Description of the task =
Search the data for the string "NaSH" and gather each line it is in.
##### Information supplied
Relaxed structures: Ti3WAl8

In Ti3WAl8, every Al atom was replaced by Si or Ge. Each began in the structure of Ti3WAl8, and the atoms and the lattice relaxed within its symmetry.

Ti3WSi8 (Amm2), relaxed in r2SCAN:
{"group": "Amm2", "cell": {"a": 6.922, "b": 3.517, "c": 14.213}, "sites": [["Si", "2a", 0, 0, 0.4987], ["Si", "2b", 0.5, 0, 0.5006], ["Si", "4c", 0.2489, 0, 0.3055], ["Si", "4c", 0.2514, 0, 0.6928], ["Si", "4c", 0.2565, 0, 0.9998], ["Ti", "2a", 0, 0, 0.1523], ["Ti", "2a", 0, 0, 0.851], ["Ti", "2b", 0.5, 0, 0.1526], ["W", "2b", 0.5, 0, 0.8484]]}

Ti3WSi8 (Amm2), relaxed in PBEsol:
{"group": "Amm2", "cell": {"a": 6.909, "b": 3.514, "c": 14.009}, "sites": [["Si", "2a", 0, 0, 0.4991], ["Si", "2b", 0.5, 0, 0.5017], ["Si", "4c", 0.2479, 0, 0.3066], ["Si", "4c", 0.251, 0, 0.6906], ["Si", "4c", 0.2563, 0, 0.0002], ["Ti", "2a", 0, 0, 0.1522], ["Ti", "2a", 0, 0, 0.8514], ["Ti", "2b", 0.5, 0, 0.1531], ["W", "2b", 0.5, 0, 0.8479]]}

Ti3WGe8 (Amm2), unstable to distortion according to a learned potential, relaxed in PBEsol:
{"group": "Amm2", "cell": {"a": 7.188, "b": 3.644, "c": 14.563}, "sites": [["Ge", "2a", 0, 0, 0.4992], ["Ge", "2b", 0.5, 0, 0.5003], ["Ge", "4c", 0.2486, 0, 0.3112], ["Ge", "4c", 0.2512, 0, 0.6861], ["Ge", "4c", 0.2552, 0, 0.9993], ["Ti", "2a", 0, 0, 0.1529], ["Ti", "2a", 0, 0, 0.8527], ["Ti", "2b", 0.5, 0, 0.1543], ["W", "2b", 0.5, 0, 0.8475]]}

Ti3WSi8 (Amm2), held on the lattice of Ti3WAl8, relaxed in r2SCAN:
{"group": "Amm2", "cell": {"a": 7.904, "b": 3.892, "c": 12.065}, "sites": [["Si", "2a", 0, 0, 0.5], ["Si", "2b", 0.5, 0, 0.5061], ["Si", "4c", 0.2478, 0, 0], ["Si", "4c", 0.255, 0, 0.3223], ["Si", "4c", 0.2614, 0, 0.6816], ["Ti", "2a", 0, 0, 0.1458], ["Ti", "2a", 0, 0, 0.8543], ["Ti", "2b", 0.5, 0, 0.8546], ["W", "2b", 0.5, 0, 0.1315]]}

Ti3WSi8 (Amm2), held on the lattice of Ti3WAl8, relaxed in PBEsol:
{"group": "Amm2", "cell": {"a": 7.874, "b": 3.884, "c": 12.038}, "sites": [["Si", "2a", 0, 0, 0.5007], ["Si", "2b", 0.5, 0, 0.5052], ["Si", "4c", 0.2478, 0, 0], ["Si", "4c", 0.2546, 0, 0.3226], ["Si", "4c", 0.2614, 0, 0.6802], ["Ti", "2a", 0, 0, 0.1466], ["Ti", "2a", 0, 0, 0.8542], ["Ti", "2b", 0.5, 0, 0.8545], ["W", "2b", 0.5, 0, 0.1332]]}
Relaxed structures: NaSH

The crystal structure of NaSH was changed from Pbcm to R3m, P21/m or P4/nmm. The composition was held, and the atoms and the lattice relaxed within each structure's symmetry.

NaSH (Pbcm), relaxed in PBE+D3(BJ) (Quantum ESPRESSO):
{"group": "Pbcm", "cell": {"a": 3.701, "b": 7.083, "c": 7.403}, "sites": [["H", "4d", 0.3978, 0.0252, 0.25], ["Na", "4c", 0.2126, 0.75, 0], ["S", "4d", 0.2732, 0.0612, 0.75]]}

NaSH (R3m), relaxed in PBE+D3(BJ) (Quantum ESPRESSO):
{"group": "R3m", "cell": {"a": 4.4, "c": 8.759}, "sites": [["H", "3a", 0, 0, 0.638], ["Na", "3a", 0, 0, 0.9924], ["S", "3a", 0, 0, 0.4829]]}

NaSH (P21/m), relaxed in PBE+D3(BJ) (Quantum ESPRESSO):
{"group": "P2_1/m", "cell": {"a": 3.827, "b": 4.445, "c": 5.853, "beta": 100.14}, "sites": [["H", "2e", 0.0626, 0.25, 0.3963], ["Na", "2e", 0.2608, 0.75, 0.2332], ["S", "2e", 0.2572, 0.75, 0.7477]]}

NaSH (P4/nmm), unstable to distortion according to a learned potential, relaxed in PBE+D3(BJ) (Quantum ESPRESSO):
{"group": "P4/nmm", "origin": 2, "cell": {"a": 5.287, "c": 3.833}, "sites": [["H", "2c", 0.25, 0.25, 0.6005], ["Na", "2a", 0.25, 0.75, 0], ["S", "2c", 0.25, 0.25, 0.2476]]}

Relaxed structures: IrCo2

In IrCo2, every Co atom was replaced by Al, Ni or Ru. Each began in the structure of IrCo2, and the atoms and the lattice relaxed within its symmetry.

IrRu2 (I4/mcm), relaxed in PBE (VASP):
{"group": "I4/mcm", "cell": {"a": 5.961, "c": 5.139}, "sites": [["Ir", "4a", 0, 0, 0.25], ["Ru", "8h", 0.1359, 0.3641, 0.5]]}

IrAl2 (I4/mcm), held on the lattice of IrCo2, relaxed in PBE (VASP):
{"group": "I4/mcm", "cell": {"a": 5.716, "c": 4.99}, "sites": [["Al", "8h", 0.1592, 0.3408, 0.5], ["Ir", "4a", 0, 0, 0.25]]}

Relaxed structures: Pnnm OsAs2(010) on P63/mmc MoTe2(0001)

2 cells of OsAs2(010) on 3 of MoTe2(0001), with [101] along [1-100]; the film is strained by +1.4% and −1.7% in the plane and +0.5% along its normal. The learned potential PET-MAD placed the film on the substrate, for up to three pairs of terminations. DFT then relaxed up to 6 Å on each side of the interface, with the rest of the substrate held and the rest of the film rigid, and the same atoms of each slab alone.

The interface (32 As, 12 Mo, 16 Os and 24 Te atoms), relaxed in r2SCAN+rVV10:
84
Lattice="0 6.1415 0 -5.3187 -3.0708 0 0 0 64" pbc="T T F"
Te -3.551 -2.047 6.749
Te -1.778 1.024 6.749
Te -0.005 4.094 6.749
Mo -1.78 -1.023 8.539
Mo -3.553 2.048 8.539
Mo -0.007 2.048 8.539
Te -3.552 -2.047 10.332
Te -1.779 1.024 10.332
Te -0.006 4.094 10.332
Te -1.773 -1.024 13.81
Te -3.546 2.047 13.81
Te 0 2.047 13.81
Mo -3.546 -2.047 15.606
Mo -1.773 1.024 15.606
Mo 0 4.094 15.606
Te -1.773 -1.024 17.401
Te -3.546 2.047 17.401
Te 0 2.047 17.401
Te -3.546 -2.047 20.93
Te -1.773 1.024 20.93
Te 0 4.094 20.93
Mo -1.773 -1.024 22.725
Mo -3.546 2.047 22.725
Mo 0 2.047 22.725
Te -3.546 -2.047 24.521
Te -1.773 1.024 24.521
Te 0 4.094 24.521
Te -1.794 -0.93 27.826
Te -3.554 2.134 27.823
Te -0.026 2.134 28.045
Mo -1.976 1.01 29.709
Mo -3.395 4.089 29.686
Mo -0.01 4.391 29.676
Te -0.024 2.151 31.218
Te -1.776 -0.963 31.588
Te -3.58 2.174 31.597
As -3.909 -0.338 33.949
As -1.169 1.215 33.966
Os -3.369 1.885 34.831
Os -0.762 3.497 34.905
As -2.978 4.23 35.611
As -0.272 5.777 35.63
As -2.964 1.187 37.042
As -0.323 2.747 37.073
Os -3.434 -1.089 37.888
Os -0.756 0.45 37.894
As -3.88 2.775 38.718
As -1.236 4.328 38.737
As -3.878 -0.286 40.153
As -1.219 1.249 40.153
Os -3.432 1.986 40.997
Os -0.772 3.522 40.997
As -2.979 4.266 41.829
As -0.32 5.801 41.829
As -2.978 1.192 43.274
As -0.318 2.728 43.274
Os -3.429 -1.087 44.108
Os -0.77 0.449 44.108
As -3.878 2.78 44.95
As -1.219 4.316 44.95
As -3.878 -0.286 46.383
As -1.219 1.249 46.383
Os -3.432 1.986 47.227
Os -0.772 3.522 47.227
As -2.979 4.266 48.059
As -0.32 5.801 48.059
As -2.978 1.192 49.504
As -0.318 2.728 49.504
Os -3.429 -1.087 50.337
Os -0.77 0.449 50.337
As -3.878 2.78 51.18
As -1.219 4.316 51.18
As -3.894 -0.271 52.597
As -1.235 1.264 52.597
Os -3.426 1.983 53.444
Os -0.766 3.519 53.444
As -2.975 4.28 54.255
As -0.316 5.815 54.255
As -2.956 1.177 55.748
As -0.296 2.712 55.748
Os -3.377 -1.16 56.431
Os -0.718 0.376 56.431
As -3.881 2.778 57.472
As -1.221 4.313 57.472

The strained slab of Pnnm OsAs2(010) alone (32 As and 16 Os atoms), relaxed in r2SCAN+rVV10:
48
Lattice="0 6.1415 0 -5.3187 -3.0708 0 0 0 38.4" pbc="T T F"
As -3.903 -0.213 7.387
As -1.244 1.323 7.387
Os -3.409 2.002 8.434
Os -0.75 3.537 8.434
As -2.99 4.347 9.114
As -0.331 5.883 9.114
As -2.993 1.281 10.597
As -0.334 2.816 10.597
Os -3.446 -1.004 11.419
Os -0.787 0.531 11.419
As -3.91 2.868 12.259
As -1.251 4.404 12.259
As -3.897 -0.212 13.684
As -1.238 1.323 13.684
Os -3.45 2.06 14.528
Os -0.791 3.596 14.528
As -2.998 4.34 15.361
As -0.339 5.875 15.361
As -2.996 1.266 16.805
As -0.337 2.801 16.805
Os -3.448 -1.013 17.639
Os -0.789 0.523 17.639
As -3.897 2.854 18.481
As -1.238 4.39 18.481
As -3.897 -0.212 19.914
As -1.238 1.323 19.914
Os -3.45 2.06 20.758
Os -0.791 3.596 20.758
As -2.998 4.34 21.59
As -0.339 5.875 21.59
As -2.996 1.266 23.035
As -0.337 2.801 23.035
Os -3.448 -1.013 23.869
Os -0.789 0.523 23.869
As -3.897 2.854 24.711
As -1.238 4.39 24.711
As -3.913 -0.197 26.128
As -1.254 1.339 26.128
Os -3.445 2.057 26.975
Os -0.785 3.593 26.975
As -2.994 4.354 27.786
As -0.334 5.889 27.786
As -2.974 1.251 29.279
As -0.315 2.786 29.279
Os -3.396 -1.086 29.962
Os -0.737 0.45 29.962
As -3.9 2.852 31.003
As -1.24 4.387 31.003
##########
Exercise response =
Relaxed structures: NaSH
The crystal structure of NaSH was changed from Pbcm to R3m, P21/m or P4/nmm. The composition was held, and the atoms and the lattice relaxed within each structure's symmetry.
NaSH (Pbcm), relaxed in PBE+D3(BJ) (Quantum ESPRESSO):
NaSH (R3m), relaxed in PBE+D3(BJ) (Quantum ESPRESSO):
NaSH (P21/m), relaxed in PBE+D3(BJ) (Quantum ESPRESSO):
NaSH (P4/nmm), unstable to distortion according to a learned potential, relaxed in PBE+D3(BJ) (Quantum ESPRESSO):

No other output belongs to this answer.